In comparing the regular season to overtime success, it should be noted that the Lightning won six of those eight overtime games before the calendar changed to 2023, including a win on Dec. 3 against the Maple Leafs. In the regular season, they were a plus-18 goal differential in the third period and overtime. They were not even close to that number against Toronto in the playoffs.

Roster Turnover

Before this recent turn of events, the Lightning were 14-4 in the postseason in overtime from 2014 to Game 4 of the 2020 Cup Final. Throughout the years, the players on that roster who were part of that overtime success and the success of getting to three straight Stanley Cup Final appearances were lost due to the team’s salary cap restrictions. Gone are the likes of reliable veterans such as Ondrej Palat, Barclay Goodrow, and Blake Coleman. In Palat, they lost one of their more potent and clutch playoff scorers, as he scored the game-winning goal in the 2022 Playoffs Games 3 and 5 of the Eastern Conference Final against the New York Rangers and Game 5 of the Stanley Cup Final against the Colorado Avalanche.

Ondrej Palat Tampa Bay Lightning
Ondrej Palat, Tampa Bay Lightning (Photo by Andy Cross/MediaNews Group/The Denver Post via Getty Images)

In addition to losing some offensive punch, the Lightning lost veteran blueliners such as Ryan McDonagh. Losing such defensemen and defensive-minded forwards like Goodrow and Coleman meant that the Lightning were less efficient in critical areas this series, such as clearing the front of the net and defending the middle of the ice. These were key issues late in games in the three overtime losses, which became even more prevalent after the Lightning lost Erik Cernak for the rest of the series to a concussion due to a Michael Bunting elbow to the head.
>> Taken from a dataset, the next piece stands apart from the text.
moment": 4.61}, "minus_measured": {"net spin moment": 0.81}, "volume_above_measured_percent": -1.8, "vCPU_hours": 0.43, "longest_run": "Our DFT code, r²SCAN+rVV10 single point (24 atoms, 192 k-points, spin-polarised, light settings): 15 s on 16 vCPUs (AMD EPYC)"}], "hybrid functionals": [{"method": "B3LYP", "program": "our DFT code", "notes": ["In a magnetic alloy or element, B3LYP has several states of the d orbitals, and one of lower symmetry may lie below this one. In our tests in HSE06 one did in four of eight such metals, by 0.04 to 0.21 eV per atom. Opposed spins can themselves lower the symmetry and reach such a state, so the difference between the two orders may be off by as much."], "values": {"magnetic order": "ferromagnetic", "net spin moment": 4.93}, "minus_measured": {"net spin moment": 1.13}, "volume_above_measured_percent": 3.9, "vCPU_hours": 11, "H100_GPU_hours": 0.00097, "longest_run": "Our DFT code, B3LYP relaxation (12 atoms, 108 k-points, spin-polarised, 6 steps): 14 min on 16 vCPUs (AMD EPYC)"}, {"method": "HSE06", "program": "our DFT code", "notes": ["In a magnetic alloy or element, HSE06 has several states of the d orbitals, and one of lower symmetry may lie below this one. In our tests in HSE06 one did in four of eight such metals, by 0.04 to 0.21 eV per atom. Opposed spins can themselves lower the symmetry and reach such a state, so the difference between the two orders may be off by as much."], "values": {"magnetic order": "ferromagnetic", "net spin moment": 5.42}, "minus_measured": {"net spin moment": 1.62}, "volume_above_measured_percent": 3.4, "vCPU_hours": 5.7, "H100_GPU_hours": 0.00097, "longest_run": "Our DFT code, HSE06 relaxation (12 atoms, 108 k-points, spin-polarised, 6 steps): 7.3 min on 16 vCPUs (AMD EPYC)"}, {"method": "HSE06+D3", "program": "our DFT code", "notes": ["In a magnetic alloy or element, HSE06+D3 has several states of the d orbitals, and one of lower symmetry may lie below this one. In our tests in HSE06 one did in four of eight such metals, by 0.04 to 0.21 eV per atom. Opposed spins can themselves lower the symmetry and reach such a state, so the difference between the two orders may be off by as much."], "values": {"magnetic order": "ferromagnetic", "net spin moment": 4.98}, "minus_measured": {"net spin moment": 1.18}, "volume_above_measured_percent": -1.5, "vCPU_hours": 4.4, "longest_run": "Our DFT code, HSE06+D3 relaxation (12 atoms, 108 k-points, spin-polarised, 6 steps): 5.0 min on 16 vCPUs (AMD EPYC)"}, {"method": "HSEsol", "program": "our DFT code", "notes": ["In a magnetic alloy or element, HSEsol has several states of the d orbitals, and one of lower symmetry may lie below this one. In our tests in HSE06 one did in four of eight such metals, by 0.04 to 0.21 eV per atom. Opposed spins can themselves lower the symmetry and reach such a state, so the difference between the two orders may be off by as much."], "values": {"magnetic order": "ferromagnetic", "net spin moment": 5.07}, "minus_measured": {"net spin moment": 1.27}, "volume_above_measured_percent": -0.9, "vCPU_hours": 3.9, "H100_GPU_hours": 0.00097, "longest_run": "Our DFT code, HSEsol relaxation (12 atoms, 108 k-points, spin-polarised, 5 steps): 5.2 min on 16 vCPUs (AMD EPYC)"}, {"method": "PBE0", "program": "our DFT code", "notes": ["In a magnetic alloy or element, PBE0 has several states of the d orbitals, and one of lower symmetry may lie below this one. In our tests in HSE06 one did in four of eight such metals, by 0.04 to 0.21 eV per atom. Opposed spins can themselves lower the symmetry and reach such a state, so the difference between the two orders may be off by as much."], "values": {"magnetic order": "ferromagnetic", "net spin moment": 5.0}, "minus_measured": {"net spin moment": 1.2}, "volume_above_measured_percent": 1.3, "vCPU_hours": 9.9, "H100_GPU_hours": 0.00097, "longest_run": "Our DFT code, PBE0 relaxation (12 atoms, 108 k-points, spin-polarised, 6 steps): 13 min on 16 vCPUs (AMD EPYC)"}, {"method": "r²SCAN0", "program": "our DFT code", "notes": ["In a magnetic alloy or element, r²SCAN0 has several states of the d orbitals, and one of lower symmetry may lie below this one. In our tests in HSE06 one did in four of eight such metals, by 0.04 to 0.21 eV per atom. Opposed spins can themselves lower the symmetry and reach such a state, so the difference between the two orders may be off by as much."], "values": {"magnetic order": "ferromagnetic", "net spin moment": 5.81}, "minus_measured": {"net spin moment": 2.01}, "volume_above_measured_percent": 4.7, "vCPU_hours": 12, "H100_GPU_hours": 0.00097, "longest_run": "Our DFT code, r²SCAN0 relaxation (12 atoms, 108 k-points, spin-polarised, 6 steps): 16 min on 16 vCPUs (AMD EPYC)"}, {"method": "r²SCANh", "program": "our DFT code", "notes": ["In a magnetic alloy or element, r²SCANh has several states of the d orbitals, and one of lower symmetry may lie below this one. In our tests in HSE06 one did in four of eight such metals, by 0.04 to 0.21 eV per atom. Opposed spins can themselves lower the symmetry and reach such a state, so the difference between the two orders may be off by as much."], "values": {"magnetic order": "ferromagnetic", "net spin moment": 4.91}, "minus_measured": {"net spin moment": 1.11}, "volume_above_measured_percent": 0.1, "vCPU_hours": 5.9, "H100_GPU_hours": 0.00097, "longest_run": "Our DFT code, r²SCANh relaxation (12 atoms, 108 k-points, spin-polarised, 5 steps): 6.7 min on 16 vCPUs (Intel Xeon)"}]}, "without_a_value": [{"methods": ["PBE+U in our DFT code"], "why": "Our set-up doesn't run it: PBE+U's Hubbard U and elements' energies were fitted to oxides, and don't hold in an alloy."}, {"methods": ["SCAN in VASP"], "why": "Our set-up doesn't run it."}, {"methods": ["r²SCAN-L in VASP"], "why": "It gave no result. The electrons settled in another state when the bands were calculated."}, {"methods": ["OFR2 in VASP"], "why": "Our set-up doesn't run it."}]}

Related: Lightning Fans Should Cheer for the Maple Leafs

The proverb all good things must come to an end is certainly applicable to the Tampa Bay Lightning, as their attempt to play in a fourth straight Stanley Cup Final was thwarted by the outstanding play of the Maple Leafs. In looking back at this series, however, the Lightning can take pride in their effort but will be forever troubled by their inability to win at least a couple of the three games they lost in overtime.